Depending on the route you decide to take, LEJOG is going to take you close to or in excess of 1000 miles, that is in my case 21 days of back to back cycling.  The terrain is mixed and ranges from very steep sharp hills to long drawn out climbs.  These combined with a daily mileage of 60 to 100 miles it is imperative that some training and preparation is done before the off.

I found that on my 21 day ride, I got fitter as I progressed slowly North from Cornwall, Not every day was a breeze but the LEJOG training plan I did before I set off certainly did pay off.

My Training Plan for Cycling LEJOG

I split my training into three parts, my day to day commute, an extended commute and a few longer rides at the weekend.  

lejog training
LEJOG Training

Daily Commute

My daily commute is 4 miles which meant that I was able to cycle at least 8 miles per day when working in the office.  8 miles is not a lot when you consider the total distance of LEJOG.  However the daily ride to work was an opportunity to get on the bike and pedal each day.  I would always cycle as fast as I could in order to push myself over a short distance, often arriving at work in a sweaty mess.

Extended Daily Commute

On one or two days per week, I would extend my ride in to and from work.  Increasing each ride from 4 miles to 10 or 15 miles meant that I could increase my daily mileage to at least 20 to 30 miles.  These slightly longer rides and higher daily mileage meant that got used to being on the bike for longer each week.

Long Weekend Rides

Most weekends in the three months leading up to my End to End ride I would try and cycle a longer ride.  Due to time and family constraints I was not able to cycle for a full day each weekend.  My longer rides would consist of 40 to 6o miles with only 1 ride that was 102 miles.  Longer rides allowed me to test my legs over long days in the saddle and help me get my fitness up.

Indoor Cycling or Spin Classes

Not every day is an ideal day to head off on a training ride.
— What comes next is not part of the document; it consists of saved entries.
Within DFT-r2SCAN, a neutral zirconium antisite on the indium site in Y3In3ZrTe8 (R-3m) (30-atom host supercell) (remark: doubtful: the moment doesn't fit the electron count, so bands are partly filled on this k-mesh) is found to have a calculated occupied-unoccupied gap of 0.000 eV.
Within DFT-PBEsol, a neutral missing oxygen atom in NaLuPd6O8 (Pm-3) (32-atom host supercell) is found to have a calculated occupied-unoccupied gap of 0.000 eV.
Within DFT-HSE06, In4GaAs4Sb (Cm) is found to have a calculated occupied-unoccupied gap of 0.180 eV.
A substitutional bismuth impurity at the phosphorus site in HgAsP (P3m1) (on 1 of 9 sublattice sites) was studied in HSE06+D3(BJ), where its calculated occupied-unoccupied gap equals 0.162 eV.
A substitutional fluorine impurity at the oxygen site (site 2 of 4) in ZrVO4 (C2/m) (12.5% F doping) was studied in DFT-PBEsol, where its calculated occupied-unoccupied gap equals 0.000 eV.
Sb substituting for Pd in K2PdS2 (Immm) (1 in 7) was studied in DFT-PBEsol, where its calculated occupied-unoccupied gap equals 0.343 eV.
Within DFT-HSE06, a neutral N vacancy (site 1 of 7) in Al8N7P (Cm) (32-atom cell) is found to have a calculated occupied-unoccupied gap of 0.000 eV.
A substitutional vanadium impurity at the tin site in rhombohedral CdSnO3 (on 1 of 8 sublattice sites) was studied in DD-RSH-CAM, where its calculated occupied-unoccupied gap equals 3.748 eV, its total spin moment per cell equals 1 μB and its maximum local spin moment equals 0.892 μB.
Within DFT-HSE06, a substitutional beryllium impurity at the tin site in rutile SnO2 (on 1 of 16 sublattice sites) is found to have a calculated occupied-unoccupied gap of 1.931 eV.
The neutral fluorine interstitial in double perovskite Ca2OsInO6 (40-atom host supercell) was studied in B3LYP (remark: not the ground state), where its calculated occupied-unoccupied gap equals 1.090 eV, its total spin moment per cell equals 11 μB and its maximum local spin moment equals 1.624 μB.
A substitutional tungsten impurity at the copper site in 2H delafossite YCuO2 (on 1 of 8 sublattice sites) was studied in HLE17, where its calculated occupied-unoccupied gap equals 0.000 eV.
A neutral sodium antisite on the tin site (site 1 of 2) in ordered Na0.5Li0.5SnBr3 (R3) (30-atom host supercell) was studied in LC-ωPBE, where its calculated occupied-unoccupied gap equals 4.127 eV and its maximum local spin moment equals 0.274 μB.
Al substituting for Ga (site 4 of 4) in Ga6AsSb5 (R3) (1 in 12) was studied in DFT-PBEsol, where its calculated occupied-unoccupied gap equals 0.000 eV.
A substitutional sodium impurity at the calcium site in SrCaPb (Pnma) (25% Na doping) was studied in BEEF-vdW, where its calculated occupied-unoccupied gap equals 0.000 eV.
Within DFT-HSE06, a substitutional germanium impurity at the indium site (site 2 of 6) in ordered In0.75Ga0.25As0.875Sb0.125 (Cm) (on 1 of 18 sublattice sites) is found to have a calculated occupied-unoccupied gap of 0.000 eV.
Sb substituting for S in Li2PbSnS2Se2 (C2) (1 in 8) was studied in optB88-vdW, where its calculated occupied-unoccupied gap equals 0.197 eV.
Within DD-RSH-CAM, a neutral Au vacancy in Cs3Au2I (P4/mmm) (24-atom cell) is found to have a calculated occupied-unoccupied gap of 0.000 eV.
A substitutional rhenium impurity at the antimony site (next to 6 Se) in Sb2Se2Te (R3m) (on 1 of 14 sublattice sites) was studied in HISS, where its calculated occupied-unoccupied gap equals 0.185 eV, its total spin moment per cell equals 2 μB and its maximum local spin moment equals 1.463 μB.
A neutral missing selenium atom (next to 6 In) in In2Bi2Se5 (P-3m1) (36-atom host supercell) was studied in r2SCAN+D3(BJ), where its calculated occupied-unoccupied gap equals 0.000 eV.
Within BLYP+D3, a substitutional bismuth impurity at the antimony site (site 1 of 2) in In7P2As2Sb3 (I-4m2) (on 1 of 6 sublattice sites) is found to have a calculated occupied-unoccupied gap of 0.000 eV.
Within DFT-PBEsol, a neutral tellurium antisite on the mercury site (next to 4 Se) in ordered Mg0.25Hg0.75Se0.5Te0.5 (Pmm2) (32-atom host supercell) is found to have a calculated occupied-unoccupied gap of 0.098 eV.
A substitutional cadmium impurity at the aluminum site in Ga5AlP2Sb4 (P3m1) (on 1 of 4 sublattice sites) was studied in SCAN+rVV10, where its calculated occupied-unoccupied gap equals 0.000 eV.
A substitutional tin impurity at the phosphorus site (next to 3 Al and 1 Ga) in Ga2AlPSb2 (P1) (on 1 of 6 sublattice sites) was studied in DFT-PBEsol, where its calculated occupied-unoccupied gap equals 0.000 eV.
A substitutional lead impurity at the gallium site in In2GaN3 (Cc) (on 1 of 6 sublattice sites) was studied in DFT-PBEsol, where its calculated occupied-unoccupied gap equals 0.000 eV.
Within DFT-PBEsol, Ge6S3SeTe2 (P1) is found to have a calculated occupied-unoccupied gap of 0.117 eV.
A substitutional bismuth impurity at the tin site in PbSn2Se2Te (P2_1) (on 1 of 8 sublattice sites) was studied in r2SCAN+SOC, where its calculated occupied-unoccupied gap equals 0.000 eV.
Within DFT-PBEsol, Sr6SiSn2 (P31m) is found to have a calculated occupied-unoccupied gap of 0.000 eV.
Within LDA (VWN), a substitutional zinc impurity at the lead site in α-PbO2 (Pbcn) (on 1 of 8 sublattice sites) is found to have a calculated occupied-unoccupied gap of 0.000 eV.
Within DFT-PBEsol, a substitutional selenium impurity at the boron site in low-pressure Mg3BN3 (25% Se doping) is found to have a calculated occupied-unoccupied gap of 0.000 eV.
A substitutional vanadium impurity at the molybdenum site in 2H-MoSe2 (P6_3/mmc) (12.5% V doping) was studied in HSE06+D3(BJ), where its calculated occupied-unoccupied gap equals 0.000 eV.
Within DFT-PBEsol, a substitutional gold impurity at the gallium site in chalcopyrite CuGaTe2 (I-42d) (on 1 of 8 sublattice sites) is found to have a calculated occupied-unoccupied gap of 0.000 eV.
Within DFT-r2SCAN, a neutral C-on-Si antisite (site 3 of 7) in Si13C (Imm2) (28-atom cell) is found to have a calculated occupied-unoccupied gap of 0.145 eV.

We ran r²SCAN on a lead dopant on a strontium site in SrCaTi2O6 (#121) (1-in-4 replacement) and found that its cell parameter a is 5.448 angstrom, its unit-cell edge length c is 7.850 angstrom, its mean dopant-site bond length (CN = 12) is 2.772 angstrom and its atomic volume change ΔΩ/Ω0 is 0.321 %.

With r2SCAN+U, we obtain for BaMnF5 in P2_12_12_1 a m(Mn) of 3.27 μB.
Calculations on Sr2VCl6 in P2_1/c with r2SCAN+U+rVV10 yield a m(V) of 2.46 μB.
Calculations on V6MnNi in Pm-3 with r2SCAN meta-GGA yield a m(V) of 0.27 μB, a m(Mn) of -2.17 μB and a m(Ni) of 0.13 μB.
Calculations on BiCmTe3 in R3m with r2SCAN+rVV10 yield a site-projected magnetic moment of curium of 6.83 μB.
With r2SCAN+rVV10, we obtain for KNpPuCl6 in P-31c a m(Np) of 3.83 μB and a m(Pu) of 5.26 μB.
Calculations on SrCa2Ga in Pnma with r2SCAN meta-GGA yield a m(Sr) of 0.10 μB, a m(Ca) of 0.08 μB and a m(Ga) of -0.06 μB.
With r2SCAN meta-GGA, we obtain for NiPd5Au2 in Pbam a m(Ni) of 1.25 μB.
With r2SCAN+U+rVV10, we obtain for Cs2CuMnI6 in I4/mmm a m(Cu) of -0.28 μB and a m(Mn) of 4.45 μB.
With r2SCAN meta-GGA, we obtain for RbCaRu2O8 in P-3m1 a m(Ru) of 0.58 μB.
With r2SCAN meta-GGA, we obtain for UCuSb2 in P2_1/m a m(U) of 2.56 μB.
With r2SCAN meta-GGA, we obtain for Co3Ir in Cmmm a m(Ir) of 0.74 μB.
Calculations on Zn2NiTa2O8 in C2/c with r2SCAN+U yield a m(Ni) of 1.72 μB.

The weather may be cold and wet or you could be pushed for time. This is where indoor cycling comes in to play. I did a number of training rides on my WattBike when preparing for LEJOG. I was lucky enough to have access to the bike and a subscription to Zwift which added a new dimension to my training plan. If you do not have access to these, you could try a local Gym or join a local Spin Class, both of which will give you access to a Wattbike or similar.

Preparing for Hills, Hills and More Hills.

I do not like cycling uphill!  I find hills hard work and this was one of the main things that made me nervous when planning my ride.  I did not do any specific hill training before I set off on my ride and looking back it was not needed.  I found while Cornwall and Devon are hilly, the hills are not long and the first couple of days are excellent training for what lies ahead.

Reducing the Risk of Injury during LEJOG

You have been planning your ride for months and after a couple of days in the saddle, as you reach Devon, you sustain an injury, Imagine the disappointment you would feel if this was to happen. All of the preparation and planning that has gone into your Lands End to John O’Groats ride is now irrelevant if you are unable to carry on. To lower your chance of injury it is important that you prepare for long rides and start training as soon as you can. This will raise your fitness level and help with allowing you to cycle consecutive days with ease.

Rest and Recovery

While the prospect of enjoying a rest day when cycling LEJOG may not be possible, it is important when training to make sure you rest. It is easy to get carried away and push yourself to the limit when training for a long distance ride however the need to rest your body is equally as important.

Training for Long Distance Cycling Can Be Fun

The training for a long distance rise such as LEJOG, the Coast to Coast or the North Coast 500 can be as much fun as the ride itself. It gave me the freedom to explore new routes in my local area and increasing my mileage and fitness.